◆ Problem details ◆
Decide whether each statement agrees with the forum post on verifying a wave-equation convolution. Answer yes or no, and quote the words of the post that settle it. (a) The post calls E(t,x) the fundamental solution to the wave equation. (b) The poster holds that the convolution is not well defined because the two distributions lack compact support. (c) Applying the integral definition of the convolution leaves the poster with an integral containing a single delta distribution.

◆ Provided passage ◆

************

Verify this distribution convolution: $E(t,x)\ast (g(x)\delta(t)) = t\int_{\omega\in S^2}{\frac{g(x-t\omega)}{4\pi}dS(\omega)}$ In our class notes we are asked to verify the following equality:

$$E(t,x)\ast (g(x)\delta(t)) = t\int_{\omega\in S^2}{\frac{g(x-t\omega)}{4\pi}dS(\omega)}$$
where $E(t,x)=\frac{1}{4\pi|x|}\delta(t-|x|)$ is the fundamental solution to the wave equation in $\mathbb{R}^3$.

My problem with this is that I am not sure how to deal with the convolution of these two distributions.
First, seeing as they both have compact support, then their convolution (as distributions) is well defined. Moreover, since $f(x)\delta_{a}(x)\ast g(x)\delta_{b}(x) = f(a)g(b)\delta_{a+b}(x)$, where $\delta_{a}(x)=\delta(x-a)$, then I would conclude that $$E(t,x)\ast(g(x)\delta(t)) = \frac{g(x)}{4\pi|x|}\delta(t-|x|).$$ However this is still only a distribution, and I cannot figure out how this would be equivalent to the given solution.
Second, if we appeal to the integral definition of the convolution, then we have $$E(t,x)\ast(g(x)\delta(t)) = \frac{1}{4\pi}\int_{\mathbb{R}^3}\int_{-\infty}^{\infty}{\frac{1}{|y|}\delta(s-|y|)g(x-y)\delta(t-s)}dsdy$$ which gives us an integral involving two delta distributions, again leaving me at a loss for how to proceed.
Any help in clarifying this equality would be greatly appreciated.

************

◆ Information shown ◆
Computed values

compound; symmetry; system; theory; remark; result; measured
tetragonal AlPO4; I-4, no. 82; -; DFT-PBEsol; -; "a 5.051 Å; c lattice constant 7.417 Å; crystal density 2.140 g cm⁻³; average nearest-neighbor distance 1.568 Å; min. internuclear distance 1.533 Å"; AlPO4 (berlinite, P3121): density 2.62 g/cm³ (298 K)
orthorhombic Hg2Cd5SeTe6; Imm2, no. 44; -; DFT-r2SCAN; -; "a 4.605 Å; lattice parameter b 32.18 Å; c lattice constant 6.486 Å"; -
orthorhombic ReTaS2Te2; Imm2, no. 44; -; MACE-MPA-0 (machine-learned potential); without LO-TO splitting; highest optical phonon frequency at Γ 369 cm⁻¹; -
Al3GaP4; P-43m; -; GFN1-xTB (tight binding); -; "highest Γ-point phonon frequency of the simulation cell 368.9 cm⁻¹; ΔH_mix relative to GaP (F-43m) and AlP (F-43m) -35.34 meV per atom"; -
tetragonal Sn2Hg2Ca3Sr; P-4m2, no. 115; -; PET-MAD-S 1.6 (machine-learned potential); -; formation energy from the elements -0.74 eV atom⁻¹; -
rhombohedral GaIn4P3Sb2; R3m, no. 160; (11-20) surface plane, 4.3 Å slab; DFT-PBE; -; E_vac − E_CBM 3.42 eV; -
cubic PbCsBr3; -; -; HSE06@PBE; -; calculated band gap Eg 1.98 eV; -
tetragonal Zn2SO; P4/mmm, no. 123; (110) surface plane, 9.5 Å slab; DFT-HSE06; -; calculated band gap Eg 1.92 eV; ZnO0.5S0.5 (alloy): band gap 2.6 eV (films by pulsed laser deposition and ALD)
Ag; -; -; EAM (force field); -; mean atomic volume 17.1 Å^3/atom; volume 17.06 Å³/atom (diffraction)
rhombohedral SnGe3; R3m, no. 160; (11-20) surface plane, H-capped slab of thickness 4.2 Å; r2SCAN+rVV10; -; VBM depth below vacuum 5.12 eV; -
tetragonal MnCaSi; P4/nmm, no. 129; neutral antisite Mn on the Si sublattice (Mn_Si), supercell size: 24 atoms; DFT-PBEsol; doubtful; "density of states within about 0.4 eV of the Fermi energy 0.819 states/eV per atom; spin polarisation near the Fermi level -18.42 %; total spin moment ms of the cell 12.02 μ_B; largest atomic spin magnetic moment 1.840 μ_B"; -
monoclinic KO3Cl; -; (010) surface plane, 5.6 Å slab; BLYP; doubtful: it includes the strain energy of another functional's geometry; γ_surf 0.10 J/m²; -
hexagonal TaHfN2; P-6m2, no. 187; (11-20) surface plane, 4.5 Å slab; DFT-r2SCAN; -; "average nearest-neighbor distance 2.039 Å; slab thickness between the outermost nuclei 2.961 Å; min. internuclear distance 1.972 Å"; -
SnGe2Te3; Cm; (010) surface, 4.3 Å film; DFT-PBE; -; VBM depth below vacuum 4.63 eV; -
tetragonal WNi; P4/mmm, no. 123; (110) surface plane, 7.5 Å slab; DFT-r2SCAN; -; γ_surf 2.94 J/m²; -
orthorhombic ZrHf4N5; Immm, no. 71; -; DFT-PBE; -; mean atomic volume 11.8 Å^3/atom; -
rhombohedral GaInPAs; R3m, no. 160; Te replacing As (Te_As) (next to 4 Ga), sublattice concentration 1/8; SevenNet-l3i5+D3(BJ) (machine-learned potential); -; energy of substitution 0.05 eV; -
monoclinic PbSnSi6C4Ge4; Pm, no. 6; -; r2SCAN+rVV10; doubtful: it includes the strain energy of another functional's geometry; formation energy from the elements 0.40 eV atom⁻¹; -
orthorhombic VNbN2; Pmma, no. 51; neutral N vacancy (Vac_N) (next to 2 Nb and 4 V), pure-element reservoirs, 32-atom supercell; DFT-PBE; -; energy of formation 2.35 eV; -
orthorhombic AlCsBr4; Pnma, no. 62; -; WC; -; formation energy from the elements -1.68 eV atom⁻¹; -
tetragonal Al2NiCo; P4/mmm, no. 123; (110) surface plane, 4.1 Å slab; DFT (LDA); -; net magnetic moment μ 0.00 Bohr magnetons per atom; -
In3GaO6; R3; P substituting for O (site 1 of 2), 16.7% P; DFT (LDA); -; "calculated largest energy gap near the Fermi level 0.484 eV; calculated HOMO-LUMO gap 0.000 eV"; -
orthorhombic Ge2SeS; Pmc21, no. 26; -; DFT-r2SCAN; -; calculated band gap Eg 1.08 eV; Ge2SeS (alloy, Pnma): band gap 1.28 eV (optical absorption)
hexagonal MoNbS2Se2; P-6m2, no. 187; neutral antisite Se on the Mo sublattice (Se_Mo), supercell size: 24 atoms; rev-vdW-DF2; -; density of states within about 0.4 eV of the Fermi energy 0.570 states/eV per atom; -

Simulation summary

HISS gives Sc3SbSe2Te4 [R3m] a theoretical band gap of 0.79 eV. DFT-HSE06 predicts that ordered Hg$_{0.5}$Zn$_{0.5}$Se$_{0.5}$Te$_{0.5}$ [I2$_{1}$2$_{1}$2$_{1}$, no. 24] (at 8 GPa) has a theoretical band gap of 1.16 eV. mBEEF predicts that KVCl3 [P63/mmc] (remark: not the ground state) has a theoretical band gap of 1.71 eV. revM11 gives C40 CrSi$_{2}$ (-1% (0001) biaxial strain) a theoretical band gap of 6.15 eV. In the lab, unstrained CrSi2 (C40, P6222) shows a band gap of 0.35 eV (thermal gap, resistivity and Hall effect). AM05 gives PbB$_{2}$ZrS$_{5}$O [P1, no. 1] a theoretical band gap of 1.40 eV. DFT-HSE06 predicts that CuAl [P42/mmc] has a theoretical band gap of 0.00 eV. In the lab, CuAl (body-centered orthorhombic) shows a band gap of 0 eV (metallic, no gap). HISS+SOC predicts that Na$_{2}$GeBr$_{4}$ [Cmmm, no. 65] has a theoretical band gap of 3.91 eV. DFT-HSE06 gives ScTl$_{2}$InCl$_{6}$ [R3, no. 146] (under uniaxial strain of +3% in the [1$\bar{1}$00] direction) a theoretical band gap of 3.67 eV. r²SCANh gives KCdP [P4/nmm] a theoretical band gap of 1.49 eV. DFT (LDA) gives S [Cmcm, no. 63] (at 8 GPa) a theoretical band gap of 0.43 eV. Experimentally, S (Fddd) at ambient pressure has a band gap of 2.6 eV (300 K). GW (G₀W₀@HSE06) predicts that ordered KAuSe$_{0.25}$S$_{0.75}$ [Pm, no. 6] has a theoretical band gap of 3.65 eV. r²SCAN+D3(BJ) predicts that ZnN$_{6}$ [P2$_{1}$/c, no. 14] (under uniaxial strain of -1.5% in the [010] direction) has a theoretical band gap of 3.89 eV.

We ran DFT (PBEsol) on polar orthorhombic (Pca21) HfO2 with Si on 6.25% of the cation sites, with the dopants filling adjacent cation planes in turn, normal to the polar phase's c axis (stress-free, Hf30Si2O64 cell, single domain, axis 1 the long one and 3 along the polarization as counted from fluorite) (remark: not checked against measurements) and found that its piezoelectric constant e33 is -1.29 C/m², its piezoelectric constant e31 is -1.98 C/m², its piezoelectric constant e32 is -1.28 C/m², its piezoelectric constant e15 is -0.34 C/m² and its piezoelectric constant e24 is 0.59 C/m².

We ran LC-ωPBE-D3(BJ)/SMD//B3LYP-D4 on the aqueous cleavage of the Si-O bond of Si(C2H5)(OH)2-OSiH3 (a cluster model of a low-k film or a silane's monolayer) by acid hydrolysis with H3O⁺ (3 further explicit waters, etchant at 1 mol/L, associative path) (remark: this method missed its lab check; the change with temperature is unreliable; probably too high, as the hydronium must stay beside the bond) and found that its log10 of the Eyring rate per bond in s⁻¹ (80 °C, 1 mol/L of etchant) is -2.5 and its log10 of the Eyring rate per bond in s⁻¹ (160 °C, 1 mol/L of etchant) is -1.5.

We ran ωB97M-V/SMD//B3LYP-D4 on the rupture of the Sn–N bond of Sn(OH)<sub>3</sub>-NHSn(OH)<sub>3</sub> (a molecular model of the oxidised surface of tin nitride) by the HF<sub>2</sub>⁻ anion in water (3 added explicit waters, c(etchant) = 1 mol/L, via initial addition of the new group to the metal) (remark: this method missed its lab check; includes the metal's uptake of water; the metal may hold too few waters; forms with a further bridge, which can be much lower, were left out) and found that its Gibbs energy of the product complex relative to the separated reactants (25 °C) is -132.6 kJ/mol.

DFT results

Within PBE+rVV10L, tin on the arsenic site (next to 4 Al) in ordered In0.2Ga0.4Al0.4As (R3m) (1/20 substitution) is found to have a theoretical energy gap between occupied and unoccupied states of 0.000 eV.
Experimentally, SnSe (orthorhombic (GeS-type, Pnma)) has an electron affinity of 4.03 eV ((100) face, photoemission plus optical absorption). A sheet of orthorhombic tin(II) selenide (Pnma) (layer number N = 1) was studied in rev-vdW-DF2, where its electron affinity χ equals 3.50 eV.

gas-phase reaction AuMe(PH3) → AuMe + PH3 / ωB97M-V//PBE0-D3(BJ) (remark: this method missed its lab check) / bond-breaking enthalpy at 298 K 142.7 kJ mol⁻¹ / ΔG (298 K, 1 bar) 102 kJ mol⁻¹ / ΔG (500 K, 1 bar) 74 kJ mol⁻¹ / ΔG (700 K, 1 bar) 46 kJ mol⁻¹
isolated system of one neutral beryllium atom and one neutral bromine atom, energies in the center-of-mass system, collision at zero impact parameter, lowest state found / scalar-relativistic Hartree-Fock (remark: not checked against measurements) / distance of closest approach at 1000 eV 0.3267 Å / distance of closest approach at 3000 eV 0.1929 Å
Cu2O(100) with bridging OH at an areal density of 5.6/nm², standing in for copper's native oxide, reaction Ru(acac)2(CO)2 → Ru(acac)(CO)2* + acac* (Ru(acac)2(CO)2 = bis(acetylacetonato)dicarbonylruthenium), slab cell with a surface area of 1.43 nm² / r2SCAN+rVV10 (remark: not checked against measurements) / reaction energy with the products still adsorbed, referenced to the separated reactants -0.39 eV
Cl on O's site in amorphous InGaZnO4 (cooled at 270 K/ps), charge -1, as a chloride ion, with two electrons trapped near it, with Cl bonded to Ga at 2.22 Å, Zn at 2.44 Å, In at 2.67 Å / r2SCAN (remark: a learned potential made the glass; in a larger cell the conduction band may take its electrons) / highest harmonic wavenumber of the defect with the host atoms frozen 316 cm-1 / q_Bader of that Cl -0.58 e
amorphous In-Ga-Zn oxide (In:Ga:Zn = 1:2:1), O atom (bonded to 3 Ga; 3.01 Å from the defect) at interstitial H (charge -1; as H on metal; nearest metals Ga at 1.5 Å, Ga at 2.7 Å, In at 2.8 Å, Ga at 3.0 Å and Ga at 3.0 Å) / LAK on r2SCAN geometries (remark: such values missed their lab check; a learned potential made the glass; usually not the lowest form at this charge; includes a lasting rearrangement of the glass) / nuclear quadrupole coupling constant C_Q of ¹⁷O 5.56 MHz
GaN, As substituting for Ga (As_{Ga}), charge +1, spin 1/2, about C3v symmetry, nucleus: Ga with 4 N at 1.95 Å, 3.03 Å from the atom with the most spin / DD-PBE0 on HSE06 geometries (remark: this charge is never the stable one) / ⁶⁹Ga quadrupole coupling constant 2.33 MHz / site spin magnetisation (Voronoi-cell integration) 0.003 electrons
amorphous Ga2O3, O atom (bonded to 3 Ga; 3.19 Å from the defect) at interstitial H (charge -1; as a hydroxyl; nearest metals Ga at 2.4 Å, Ga at 2.7 Å, Ga at 3.6 Å, Ga at 3.7 Å and Ga at 3.7 Å) / r2SCAN (remark: such values missed their lab check; a learned potential made the glass; metals trap two of the electrons, and in HSE06 such forms are almost never as stable as charge +1) / nuclear quadrupole coupling constant C_Q of ¹⁷O 5.12 MHz / EFG asymmetry parameter η 0.48
reaction PtOF(g) + e⁻ → PtF⁺(g) + O(g) + 2e⁻ / B2GP-PLYP-D3(BJ)//ωB97X-D3(BJ) (remark: not checked against measurements; a ground state's spin is unsure) / thermochemical threshold at 0 K 14.28 eV
atomic F adsorbed on Ru(0001), with a full layer of H in fcc hollows, coverage 0.99 per nm² / rev-vdW-DF2 (remark: not checked against measurements; at best metastable, as a reacted form is lower in r2SCAN+rVV10) / adsorption energy (negative if bound) -3.09 eV / adsorption energy per half F2 molecule consumed, free F2 as reference -1.91 eV
isolated system of one neutral phosphorus atom and one neutral bismuth atom, energies in the center-of-mass system, collision at zero impact parameter, lowest state found / scalar-relativistic PBE0 (remark: not checked against measurements; lacks spin-orbit coupling, which matters here) / distance of closest approach at 1 eV 1.828 Å / distance of closest approach at 3 eV 1.757 Å / distance of closest approach at 10 eV 1.607 Å / distance of closest approach at 30 eV 1.393 Å / distance of closest approach at 100 eV 1.103 Å
stack of orthorhombic Hf0.5Zr0.5O2(100) on amorphous Al2O3, heterointerface 1 / r2SCAN (remark: one small model of the interface; the same calculation in HSE06 missed its lab check) / valence band offset (VBM of orthorhombic Hf0.5Zr0.5O2 less that of amorphous Al2O3) -0.42 eV / conduction band offset (CBM of amorphous Al2O3 less that of orthorhombic Hf0.5Zr0.5O2) 0.34 eV
amorphous oxide with a metal composition of In:Ga:Zn = 1:1:2, Zn atom (bonded to 4 O; 2.94 Å from the defect) at interstitial H (charge +1; as a hydroxyl; nearest metals Zn at 2.5 Å, Zn at 2.6 Å, In at 2.8 Å, Zn at 2.8 Å and Zn at 2.9 Å) / HSE06 on r2SCAN geometries (remark: such values missed their lab check; a learned potential made the glass) / C_Q (e²qQ/h) of ⁶⁷Zn -18.1 MHz
gas-phase dissociation LaMe⁺ → La + CH3⁺ / ωB97M-V//ωB97X-D3(BJ) (remark: not checked against measurements; an atom's spin-orbit lowering may be too small) / ΔE of dissociation at 0 K 7.05 eV
formation of [Al(C2H4NO2)2(H2O)2]⁺ from [Al(C2H5NO2)(OH)(H2O)4]²⁺ and C2H4NO2⁻ with release of 3 H2O in aqueous solution, ligand, in any protonation state: glycinate / r2SCAN-D4/SMD//B3LYP-D4 with no outer waters (remark: the same calculation in ωB97M-V/SMD missed its lab check; the method's mean absolute error on like measurements is 8.8 log units) / decadic logarithm of the complexation constant at 25 °C 15.7
cubic BAs (space group F-43m), O on As's site, charge -1, 2 unpaired electrons, O relaxed off the site / HSE06 (remark: from a small supercell, whose images affect the defect strongly) / O self-force constant along the softest principal axis 5.3 eV/Å² / intermediate principal on-site spring constant k_mid of oxygen 11.3 eV/Å² / on-site force constant of O along the stiffest direction 40.2 eV/Å²
isolated Cu adatom on Cu(110) biaxially stretched by 1.5% / r2SCAN+rVV10 / nearest Cu neighbor distance at the minimum-energy binding site 2.31 Å / perpendicular height over the clean surface's highest atom, in the most favorable site 1.09 Å / net atomic charge from Bader analysis at the most stable site -0.03 e / Hirshfeld spin moment (absolute value) of the adsorbed atom at its global-minimum adsorption site 0.00 Bohr magnetons
O3 adsorbed on Ge(100)-(2×1) with one OH and one H per dimer, all OH on the same side of the row, non-dissociative adsorption, θ = 0.78 nm⁻² / ωB97M-V//r2SCAN+rVV10 (remark: not checked against measurements; at best metastable, as a reacted form is lower in r2SCAN+rVV10; a bond of the surface opens) / adsorption energy (negative if bound) -1.39 eV
polar orthorhombic (Pca21) Hf0.5Zr0.5O2 with Ga on 6.25% of the cation sites and compensating vacancies on 1.56% of the O sites, clamped to the polar phase's (111) plane at 0% biaxial strain, in its own lowest orientation, one quasi-random Hf15Zr15Ga2O63 cell / r2SCAN+rVV10 / crystal volume per cation-sublattice site 33.32 Å^3 / mean in-plane stress (tensile positive) -0.2 GPa
Ni2TaTe2 (space group Pnma, no. 62), structure optimized with r2SCAN, axes chosen so that c > a > b / r2SCAN + Boltzmann transport with a constant mean free path (remark: not checked against measurements; without dispersion, so weakly bound layers or chains may lie too far apart) / transverse ordinary magnetoresistance Δρ/ρ_0 (three-axis mean, B × mean free path = 100 T·nm) 1.1 % / transverse ordinary magnetoresistance Δρ/ρ_0 (three-axis mean, B × mean free path = 1000 T·nm) 48 % / orbital Δρ/ρ (B ∥ I, three-axis average, Bℓ = 100 T nm) 0.72 % / orbital Δρ/ρ (B ∥ I, three-axis average, Bℓ = 1000 T nm) 14 %
amorphous In-Ga-Zn oxide (In:Ga:Zn = 4:1:1), O atom (bonded to 3 In and 1 Ga; 3.53 Å from the defect) at interstitial H (charge -1; as a hydroxyl; nearest metals Zn at 2.5 Å, In at 2.8 Å, In at 2.8 Å, Ga at 3.0 Å and Ga at 3.1 Å) / HSE06 on r2SCAN geometries (remark: such values missed their lab check; a learned potential made the glass; it may ionize in a larger cell; metals trap two of the electrons, and in HSE06 such forms are almost never as stable as charge +1) / nuclear quadrupole coupling constant C_Q of ¹⁷O -2.34 MHz
gas-phase dissociation AlCl(OSiMe3) → Al(OSiMe3) + Cl / PBE0-D3(BJ)//ωB97X-D3(BJ) (remark: not checked against measurements) / BDE at 0 K 3.09 eV
rutile TiO2 with 2 Y for Ti and 1 O vacancy in 8 formula units, lowest arrangement found, (101) film clamped to the lattice of RuO2, space group P1, the ideal rutile cell's axes / PBEsol (remark: not checked against measurements; the rutile cell is partly reconstructed; undoped rutile TiO2 comes out much too soft; includes local shifts around the defects) / avg. Ti polar shift ∥ a 0.081 Å / polar displacement parallel to b averaged over titanium sites 0.139 Å / mean Ti polar displacement along the c axis 0.047 Å
single Ir atom on freestanding 1H-phase MoS2 monolayer with two S vacancies on opposite faces at nearest sites / r2SCAN+rVV10 (remark: not checked against measurements; leaving the opening costs more) / permeation barrier across the sheet, referenced to the landing site 1.80 eV
β-Si3N4, Ir at an interstitial site (Ir_{i}), total magnetic moment 0 μB for q = -1 and 1 μB for q = -2 / r2SCAN (remark: one charge is never the lowest (negative U); such barriers missed their lab check, and real ones can be far lower) / electron capture barrier E_b (classical, CCD, initial charge state q = -1) 0.16 eV
Pca2₁ Hf0.5Zr0.5O2 with 6.25% Ge on the cation sites, (001) film, ε_xx = ε_yy = +1%, single SQS cell (Hf15Zr15Ge2O64) / r2SCAN+rVV10 / average Bader charge of Ge 2.52 e / average Bader charge of Hf 2.73 e / average Bader charge of Zr 2.69 e / average Bader charge of O -1.35 e
interstitial C at the asymmetric 52.2° grain boundary (3 -4 0)/(2 -11 10) (Σ75) in CsCl-type RuAl, site ranked 113 of 125 from the most stable by a learned potential, 0.75 solute atoms per nm² / r2SCAN / minimum C-Ru internuclear distance 1.80 Å / atomic volume of the C solute (Voronoi) 9.2 Å^3
conversion of adsorbed AlH(CH3)2F and adsorbed IrF5 into adsorbed Al(CH3)2F and adsorbed IrHF5 on Al/Ir-terminated IrAl(110) / harmonic transition-state theory on RPBE//rev-vdW-DF2 (remark: a bond is so stretched that an adsorbate may be little more than its pieces; only an estimate, as no saddle converged) / log₁₀(k_1/s⁻¹), forward step, per site with θ = 1 for each adsorbed reactant, T = 200 °C 2.9 / log₁₀(k_1/s⁻¹), forward step, per site with θ = 1 for each adsorbed reactant, T = 300 °C 4.6 / log₁₀(k_1/s⁻¹), forward step, per site with θ = 1 for each adsorbed reactant, T = 400 °C 5.8
rutile TiO2, (111) film with in-plane lattice parameters fixed to those of MoO2, C2/c symmetry, ideal rutile axes ordered a ≤ b / PBEsol (remark: not checked against measurements) / a 4.722 Å / unit-cell dimension b 4.722 Å / c-axis lattice constant 2.919 Å / V_cell/Z 32.49 Å^3 / largest deviation of α, β or γ from 90° 3.0 deg
α-quartz SiO2, H at an interstitial site neighboring a Si vacancy (H_{i}–V_{Si}), charge +1, spin 1, about C1 symmetry, nucleus: Si with 4 O at 1.58 to 1.69 Å, 3.9 Å from the atom with the most spin / PBEsol on HSE06 geometries (remark: the isotropic part lacks core polarization) / isotropic ²⁹Si hyperfine parameter A_iso -0.01 MHz / anisotropic ²⁹Si hyperfine constant b (A∥ = a + 2b) -0.31 MHz
Si(111), with one F on each top Si atom, etch step (*Si)3Si• + IF5(g) → (*Si)3SiF + IF4(g) (the dangling bond taking F from IF5), 1.15 nm² cell / transition-state theory on HSE06-D3(BJ)//r2SCAN+rVV10 (remark: this method missed its lab check on barriers; semilocal DFT tends to lower or remove radicals' barriers) / log10 r (r in s⁻¹ per free site) from the gas phase at 1 Torr, 25 °C 3.5 / log10 r (r in s⁻¹ per free site) from the gas phase at 1 Torr, 250 °C 2.9 / log10 r (r in s⁻¹ per free site) from the gas phase at 1 Torr, 600 °C 2.7 / log10 of the first-order rate constant in s⁻¹ for reaction of the adsorbed reactant at 25 °C 9.1 / log10 of the first-order rate constant in s⁻¹ for reaction of the adsorbed reactant at 250 °C 10.7 / log10 of the first-order rate constant in s⁻¹ for reaction of the adsorbed reactant at 600 °C 11.6
rock salt-type ZnO:Mg (16.7% of cations), fully relaxed, single Zn40Mg8O48 SQS / HSE06 on r2SCAN+rVV10 geometries (remark: this method missed its lab check) / computed energy gap (counting any defect levels) 3.16 eV
cluster of 5 Pt atoms on Pt(111), most favorable stacked or standing-up configuration / r2SCAN+rVV10 (remark: the program warned about an electronic state) / minimum Pt–Pt distance within the cluster 2.50 Å / nearest-neighbour distance to surface Pt 2.57 Å / cluster charge by Bader (QTAIM) partitioning -0.09 e / cluster-projected net spin moment, Hirshfeld scheme 0.0 Bohr magnetons / cluster adhesion energy referenced to the unrelaxed gas-phase cluster in its supported shape (positive means bound) 11.95 eV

************

◆ Exercise output ◆
(a) Yes: "is the fundamental solution to the wave equation"
(b) No: "seeing as they both have compact support, then their convolution (as distributions) is well defined"
(c) No: "an integral involving two delta distributions"